120,000 children living illegally in the UK 'need better protection'

An Oxford University study has put the number of children who were living in the UK without legal immigration status in 2011 at around 120,000 – about 0.9 per cent of the total population of children below the age of 18. The report suggests that the government’s overriding priority should be to protect these children, despite their immigration status.

Researchers from the Centre on Migration, Policy and Society (COMPAS) conducted interviews with migrant children, migrant families, policymakers, teachers, GPs and support agencies in London and Birmingham. They discovered that a high proportion of 'irregular migrant' children, whose parents are living in the UK without authorisation, were either born or have spent most of their childhood here. Yet they found this group is trapped between conflicting laws that on the one hand protect children, but on the other enforce migration control.

It suggests the children are at risk of destitution, exploitation and social exclusion because of contradictory and frequently changing rules and regulations which jeopardise their access to healthcare, education, protection by the police and other public services.

Dr Nando Sigona, the report's main author, said: 'Current immigration policy seems to override the concern for children's rights. Nobody, not the public nor the children or their families, benefits from this.'

Both international and British laws guarantee children access to education and healthcare, irrespective of their immigration status, and oblige public authorities to work in the children's best interests.  

But the report finds that increased demands on public authorities by the UK Border Agency (UKBA) – such as asking social services to report suspected irregular migrants – are pushing families and children away from essential services, leaving them more vulnerable and isolated. This can also mean that children and their families who are victims of serious crime may be afraid to report it to police because of their fears about their immigration status.

The report says frontline professionals like GPs and teachers are increasingly being asked to check the legal status of children in their care. Not having legal status can mean the children either don't go to school or can't participate fully. It also means they may not be able to register with a GP or that pregnant mothers who lack legal status may avoid antenatal and postnatal care for fear of being reported to UKBA, says the report.

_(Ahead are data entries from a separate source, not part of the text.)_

First-principles data

When an indium atom occupying a tungsten lattice site (site 1 of 2) in WSiC2 (space group P3m1, no. 156) (sublattice concentration 1/8) is calculated with vdW-DF-cx (remark: doubtful: it includes the strain energy of another functional's geometry), the substitution energy E_sub is 1.75 eV. We ran DFT-PBEsol on a strontium atom occupying a thorium lattice site in ThPt2 (space group Fd-3m, no. 227) (sublattice concentration 1/8) and found that its substitution energy E_sub is 0.31 eV.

DFT-PBEsol run on B4P2AsSb [R3m], (11-20) surface, 6.7 Å film finished: CBM depth below vacuum = 4.89 eV
DFT-PBEsol run on tetragonal LiNaSeO4 [I-4], (100) face, 13.2 Å film finished: CBM depth below vacuum = 3.78 eV
DFT-HSE06 run on LiLaAg2P2 [P-3m1], (10-10) surface, 3.7 Å film finished: CBM depth below vacuum = 3.64 eV
rVV10 run on trigonal YHBrI [P-3m1], sheet, 1 layer (remark: doubtful) finished: CBM depth below vacuum = 2.85 eV
TPSS run on HgTeSe2 [C2/m], sheet, 3 layers finished: CBM depth below vacuum = 4.24 eV
DFT-r2SCAN run on rhombohedral ordered Cd0.4Zn0.6Se [R3m], (11-20) face, 6.1 Å film finished: CBM depth below vacuum = 3.78 eV
DFT-HSE06 run on InBi3Sb2Te9, neutral missing Te atom (site 2 of 9) in a sheet, 30-atom cell (remark: doubtful) finished: CBM depth below vacuum = 4.47 eV
DFT-PBEsol run on tetragonal Ga2GeSe [I-42d], (110) face, 8.1 Å film finished: CBM depth below vacuum = 4.02 eV
DFT-HSE06 run on orthorhombic VBaS3 [C222_1], (110) face, 11.4 Å film finished: CBM depth below vacuum = 2.88 eV
DFT-r2SCAN run on In3BAs2Sb2 [Cm], (010) surface, 4.2 Å film finished: CBM depth below vacuum = 3.78 eV
DFT-r2SCAN run on tetragonal ordered Ga0.2Al0.8As [I-4m2], (100) face, 6.0 Å film finished: CBM depth below vacuum = 4.93 eV
DFT-PBEsol run on orthorhombic Pb5SSe2Te2 [Immm], (100) face, 8.8 Å film finished: CBM depth below vacuum = 3.92 eV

monoclinic HfO2 in P21/c, F on O's site next to F on O's site, charge -2, on the O site with 3 Hf at 2.04 to 2.14 Å by r2SCAN => Q_Hf (Bader, single atom at r = 1.9 Å from the defect centre) 1.80 e, Q_O (Bader, single atom at r = 2.3 Å from the defect centre) -1.32 e, Q_Hf (Bader, single atom at r = 2.4 Å from the defect centre) 2.68 e, Q_O (Bader, single atom at r = 2.4 Å from the defect centre) -1.37 e, Q_Hf (Bader, single atom at r = 2.5 Å from the defect centre) 2.66 e, Q_O (Bader, single atom at r = 2.7 Å from the defect centre) -1.35 e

aqueous cleavage of the Ga-O bond of Ga(OH)2(H2O)-OIn(OH)2(H2O) (a cluster model of an oxide of In, Ga, Zn or Sn, such as IGZO or ITO) by F⁻	microsolvated by 3 extra waters, 1 mol/L etchant, metal binds the entering ligand first	ωB97M-V/SMD//B3LYP-D4	this method missed its lab check; the change with temperature is unreliable; the metal has fewer neighbors than in many solids, so may react far more easily than its film; the metal may hold too few waters; ωB97M-V's barriers on metals are below measured ones; forms with a further bridge, which can be much lower, were left out	largest free energy barrier at 80 °C measured from the reactants or any preceding minimum 26.9 kJ/mol; log10(k_Eyring/s⁻¹) per bond at 80 °C with 1 mol/L etchant 8.9
Si–H bond scission in SiF3-H by F⁻(aq)	with 3 extra explicit water molecules and 1 M etchant, via an associative route	ωB97M-V/SMD//B3LYP-D4	this method missed its lab check; the change with temperature is unreliable	largest free energy barrier at 80 °C measured from the reactants or any preceding minimum 79.3 kJ/mol; log10(k_Eyring/s⁻¹) per bond at 80 °C with 1 mol/L etchant 1.1
aqueous silicon–silicon bond oxidation in the SiH(SiH3)F–SiH3 cluster model of Si with peracetic acid as the oxidizer	3 additional explicit water molecules, 1 M etchant, stepwise oxidation	ωB97M-V/SMD//B3LYP-D4	this method missed its lab check; the change with temperature is unreliable	largest free energy barrier at 80 °C measured from the reactants or any preceding minimum 87.0 kJ/mol; log10(k_Eyring/s⁻¹) per bond at 80 °C with 1 mol/L etchant 0.0
the aqueous cleavage of the Si-O bond of Si(OH)2-O in the ring Si(OH)2O(SiH2O) (a cluster model of strained SiO2) by OH⁻	3 further explicit waters, etchant at 1 mol/L, associative path	ωB97M-V/SMD//B3LYP-D4	this method missed its lab check; the change with temperature is unreliable	largest free energy barrier at 80 °C measured from the reactants or any preceding minimum 42.3 kJ/mol; log10(k_Eyring/s⁻¹) per bond at 80 °C with 1 mol/L etchant 6.6
Si-O bond-breaking step in wet etching of Al silicate by aqueous H3PO4 (cluster model Si(OH)3-OAl(OH)2(H2O))	with 3 extra explicit water molecules and 1 M etchant, via an associative route	ωB97M-V/SMD//B3LYP-D4	this method missed its lab check; the change with temperature is unreliable; the metal has fewer neighbors than in many solids, so may react far more easily than its film; the metal may hold too few waters; forms with a further bridge, which can be much lower, were left out	largest free energy barrier at 80 °C measured from the reactants or any preceding minimum 61.4 kJ/mol; log10(k_Eyring/s⁻¹) per bond at 80 °C with 1 mol/L etchant 3.8; largest free energy barrier at 160 °C measured from the reactants or any preceding minimum 81.1 kJ/mol; log10(k_Eyring/s⁻¹) per bond at 160 °C with 1 mol/L etchant 3.2
aqueous cleavage of the Ti-N bond of Ti(OOH)(OH)2-NHTi(OH)3 (a cluster model of titanium nitride in peroxide) by HO2⁻ (keeping its O-O bond)	microsolvated by 3 extra waters, 1 mol/L etchant, metal binds the entering ligand first	ωB97M-V/SMD//B3LYP-D4	this method missed its lab check; the change with temperature is unreliable; the metal has fewer neighbors than in many solids, so may react far more easily than its film; the metal may hold too few waters; ωB97M-V's barriers on metals are below measured ones; forms with a further bridge, which can be much lower, were left out	largest free energy barrier at 80 °C measured from the reactants or any preceding minimum 31.6 kJ/mol; log10(k_Eyring/s⁻¹) per bond at 80 °C with 1 mol/L etchant 8.2
aqueous cleavage of the B-O bond of B(OH)2-OSi(OH)3 (a cluster model of borosilicate glass) by OH⁻ with N(CH3)4⁺	explicit solvation by 3 extra waters, 1 molar etchant in preassociated form, associative channel	ωB97M-V/SMD//B3LYP-D4	this method missed its lab check; the change with temperature is unreliable	largest free energy barrier at 80 °C measured from the reactants or any preceding minimum 35.3 kJ/mol; log10 k (Eyring, per bond, k in s⁻¹, 80 °C, 1 M preassociated etchant) 7.7
aqueous cleavage of the Si-Cl bond of Si(OSiH3)(OH)2-Cl (a cluster model of SiO2 with leftover Cl) by acid hydrolysis with H3O⁺	with 3 extra explicit water molecules and 1 M etchant, via an associative route	ωB97M-V/SMD//B3LYP-D4	this method missed its lab check; the change with temperature is unreliable; probably too high, as the hydronium must stay beside the bond	largest free energy barrier at 80 °C measured from the reactants or any preceding minimum 73.3 kJ/mol; log10(k_Eyring/s⁻¹) per bond at 80 °C with 1 mol/L etchant 2.0; largest free energy barrier at 160 °C measured from the reactants or any preceding minimum 90.9 kJ/mol; log10(k_Eyring/s⁻¹) per bond at 160 °C with 1 mol/L etchant 2.0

Dr Paramjit Gill of The Royal College of General Practitioners commented: 'Having a large group of young people without access to healthcare has significant public health implications such as missing out on routine immunisation and screening programmes.'

Dr Sigona said: 'The point of the report is to identify the situation that these children are in, and the difficulties that this places on the public service providers with whom they come into contact. Teachers, GPs and social workers should be allowed to do their jobs without having to act as de facto immigration control officers.'

The report recommends policy-makers take a more pragmatic approach, considering that children who were born or spent most of their childhood in the UK are unlikely to be deported, and there are potential negative impacts on British society of a long-term excluded population. It argues that one solution might be to provide this group of children with an opportunity to gain legal status as UK residents at birth, an approach that currently applies to children of irregular migrants in the US and Canada and the UK followed until 1981.